Can we find hope when there isn’t a future to look forward to? That’s the central question of the new podcast, “The End is Nigh,” a musical radio drama from Dayton transplant Tanner Elrod. However, it’s going to take financial support to learn the answer, which is why he launched an online crowdfunding campaign on Feb. 1.

“The Kickstarter will run for a month,” Elrod said. “Once we’ve met all of our funding goals, we’re planning on getting into Reel Love Recording Company in early March to record the show.”

Elrod, who earned his master’s degree in English from the University of Dayton, first started working on what became “The End is Nigh” when he was an undergraduate at Northern Kentucky University.

“I actually started doing it as a short story collection for a creative writing class and that didn’t really pan out,” he said. “I worked on it as a short film and that didn’t pan out. Then I got into doing podcasts and doing audio dramas. These are fictional stories that are told specifically through audio and are kind of reminiscent of the old-timey radio plays. I was kicking the idea around with some people and they said it would actually make a pretty interesting musical.”

STRANGERS UNITED

In “The End is Nigh,” a group of strangers seek refuge in a church on the eve of the end of the world. Elrod has cast actors with singing experience to portray the characters, which include a dominatrix, a widow, a grifter and a disgraced man of God reflecting on the true price of being human. To help tell this story through music, Elrod enlisted a group of talented local songwriters such as David Payne, Amber Hargett, David Thurlow and Kyleen Downes.

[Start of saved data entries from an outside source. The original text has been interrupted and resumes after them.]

strontium zinc molybdenum fluoride SrZnMoF₇ (P2₁/c); hybrid DFT (HSE06); calculated lowest direct bandgap: 4.31 eV
ThRhCd₂ intermetallic (Cmcm), (001)-oriented surface; DFT (r2SCAN); work function Φ: 3.55 eV
Zn2Ni3O8 (C2/m); r²SCAN+U; E_f: -1.04 eV/atom
calcium hafnium oxide Ca₂Hf₇O₁₆ (R3̄); Boltzmann equation in r²SCAN; proportion of κ_L due to wave-like phonon tunnelling at 300 K (Boltzmann equation, r2SCAN): 13.30 %; κ_L anisotropy (max/min) at 300 K from the r²SCAN phonon BTE: 1.01; minimum over directions of the r2SCAN lattice thermal conductivity (LTC) at 300 K: 4.74 W/(m K); average relative linewidth ⟨Γ/ω⟩ at 300 K from the r2SCAN phonon Boltzmann equation: 2.67 %; BTE-calculated mean phonon thermal conductivity κ_ph at 300 K using the r²SCAN functional: 4.75 W/(m K)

With r2SCAN+rVV10, we obtain for the (0001) surface of KAu2 (P6/mmm) a surface energy of 0.55 J/m2.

First-principles data

## KLaHf₂Se₆ (space group P4/mmm, #123)
PBE results
V/N: 28.1 Å³/atom

## Hg₂SSe (space group P-4m2, #115), (001)-plane biaxial strain: +0.5%
PBE results
V/N: 29.0 Å³/atom

## FeSi-type CrSi, uniaxially strained by +0.5% along [111]
CHGNet 0.3.0 (machine-learned potential) results
V/N: 12.1 Å³/atom
expt.: unstrained CrSi (P213): volume 12.33 Å³/atom (diffraction)

## hexagonal Na₃Sb (space group P6₃/mmc, #194), (0001)-plane biaxial strain: +0.8%
PBEsol results
V/N: 29.3 Å³/atom
expt.: unstrained Na3Sb (P63/mmc): volume 29.48 Å³/atom (diffraction)

## TaNbO₅ (space group Pm, #6), (010)-plane biaxial strain: +1%
PBE results
V/N: 14.3 Å³/atom

## HfZr₂O₆ (space group Immm, #71), at p = 7.5 GPa
LDA results
V/N: 10.3 Å³/atom

## Mn₂ZnO₄ (space group I4₁/a, #88)
MACE-MPA-0 (machine-learned potential) results
remark: not the ground state
V/N: 11.4 Å³/atom
expt.: Mn2ZnO4 (I41/amd): volume 10.80 Å³/atom (diffraction)

## Zr₂MoWSi₈ (space group C222, #21)
PBE results
V/N: 15.1 Å³/atom

## WZ InAs
LDA results
V/N: 27.5 Å³/atom
expt.: InAs (F-43m): volume 27.79 Å³/atom (diffraction)

## Pt₂Ni₂GeSi₃ (space group Pm, #6), (001)-plane biaxial strain: -1.6%
PET-OMat-S (machine-learned potential) results
V/N: 13.9 Å³/atom

## LiAgSe (space group P2₁, #4), (001)-plane biaxial strain: +0.5%
PET-OMat-S+D3(BJ) (machine-learned potential) results
remark: doubtful
V/N: 17.8 Å³/atom

## Sn₂SSe₃ (space group P3m1, #156), (0001)-plane biaxial strain: -0.75%
PET-OMat-S+D3(BJ) (machine-learned potential) results
V/N: 24.7 Å³/atom

## Ba₂MnFeO₆ (space group P4/mmm, #123)
PBEsol results
V/N: 12.0 Å³/atom

## W₃ReS₈ (space group P-6m2, #187)
PBE+D3(BJ) results
V/N: 17.3 Å³/atom

## La₂IrIn₈ (space group P4/mmm, #123), (001)-plane biaxial strain: +3.6%
r2SCAN results
V/N: 26.4 Å³/atom
expt.: unstrained La2IrIn8 (P4/mmm): volume 24.79 Å³/atom (293 K, diffraction)

## HfZrMoN₃ (space group P3m1, #156), (0001)-plane biaxial strain: +2.4%
MACE-MPA-0 (machine-learned potential) results
V/N: 11.7 Å³/atom

## vacancy-ordered double perovskite Rb₂PtI₆, (001)-plane biaxial strain: -1.5%
PET-MAD-S 1.6+D3(BJ) (machine-learned potential) results
V/N: 38.0 Å³/atom
expt.: unstrained Rb2PtI6 (Fm-3m): volume 39.20 Å³/atom (diffraction)

## SnO2 (space group P6222)
PET-OMat-S (machine-learned potential) results
V/N: 23.1 Å³/atom
expt.: SnO2 (P42/mnm): volume 11.91 Å³/atom (diffraction)

## LiZr₂S₄ (space group C2/m, #12), (100)-plane biaxial strain: -3.6%
PET-OMat-S (machine-learned potential) results
V/N: 19.5 Å³/atom

## CaMgCd₂Cl₈ (space group P2/m, #10)
MACE-MPA-0+D3(BJ) (machine-learned potential) results
V/N: 24.3 Å³/atom

## WMo₄As₄P (space group Cm, #8), (001)-plane biaxial strain: +1.6%
PET-MAD-S 1.6 (machine-learned potential) results
V/N: 16.2 Å³/atom

## Y2ZnO4 (space group R3m)
PBE results
V/N: 14.8 Å³/atom

## HfTaSnS₆ (space group P3m1, #156), at p = 2 GPa
PBE+D3(BJ) results
V/N: 19.8 Å³/atom

## NaBiSe₂ (space group R-3m, #166)
SevenNet-l3i5+D3(BJ) (machine-learned potential) results
V/N: 25.9 Å³/atom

Computed values

Formula & Space group & System & Functional & Lowest optical phonon at the zone centre (negative if imaginary) [cm⁻¹] \\
\hline
orthorhombic SrCu$_3$O$_4$ & Cmmm & - & GGA-PBEsol & 121.9 \\
Ca2LaPt2PdSn3 & Amm2 & - & PET-OMat-S (machine-learned potential) & 66.47 \\
trigonal Ti$_3$Ta$_2$AlC$_2$ & P3m1 & - & GGA-PBEsol & 52.21 \\
tetragonal ZrTaCoSi$_2$ & I$\bar{4}$m2 & - & SevenNet-l3i5 (machine-learned potential) & 94.32 \\
KWOsO6 & P312 & - & PET-OMat-S (machine-learned potential) & 84.70 \\
orthorhombic IrNiAg$_2$Al$_6$ & Amm2 & - & PET-OMat-S (machine-learned potential) & -79.20 \\
tetragonal NaLaZr$_2$O$_6$ & P4/mmm & - & MACE-MPA-0 (machine-learned potential) & -97.21 \\
hexagonal NbNi$_7$ & P$\bar{6}$m2 & - & SevenNet-l3i5 (machine-learned potential) & 105.0 \\
hexagonal Ba$_2$TlPCl$_2$ & P$\bar{6}$m2 & -2.25% strain along [1$\bar{1}$00], no Poisson relaxation & r²SCAN & 28.37 \\
Nb2TiGeC4 & P3m1 & - & GGA-PBEsol & 83.68 \\
rhombohedral Cd$_6$ZnS$_3$Te$_4$ & R3m & - & Stillinger-Weber (force field) & 25.81 \\
rhombohedral Nb$_3$IrNi$_3$Si$_5$ & R3m & - & MACE-MPA-0 (machine-learned potential) & 29.37 \\
Mn3NP & Cmcm & - & MACE-MPA-0 (machine-learned potential) & 51.26 \\
tetragonal Ti$_2$V$_2$SiGe & I4mm & - & PET-OMat-S (machine-learned potential) & 137.4 \\
tetragonal AgLi$_2$AsTe$_4$ & I$\bar{4}$2m & - & PET-MAD-S 1.6 (machine-learned potential) & 27.90 \\
tetragonal HfWN & P4/nmm & - & HSE & 111.8 \\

“I’m not a musically inclined person,” Elrod said. “I love music and I love theater, but I have no clue how to play an instrument, read music or write music, so I reached out to Libby Ballengee to see if she knew of any local musicians that would be interested. I wanted this to be a product of Dayton’s artistic community so she gave me a list of people. I started reaching out and, luckily, everyone I reached out to said, ‘Yes,’ with the exception of two people.”

For Payne, the frontman for roots rockers the New Old-Fashioned, contributing a track to a musical podcast was an opportunity to stretch himself as a songwriter.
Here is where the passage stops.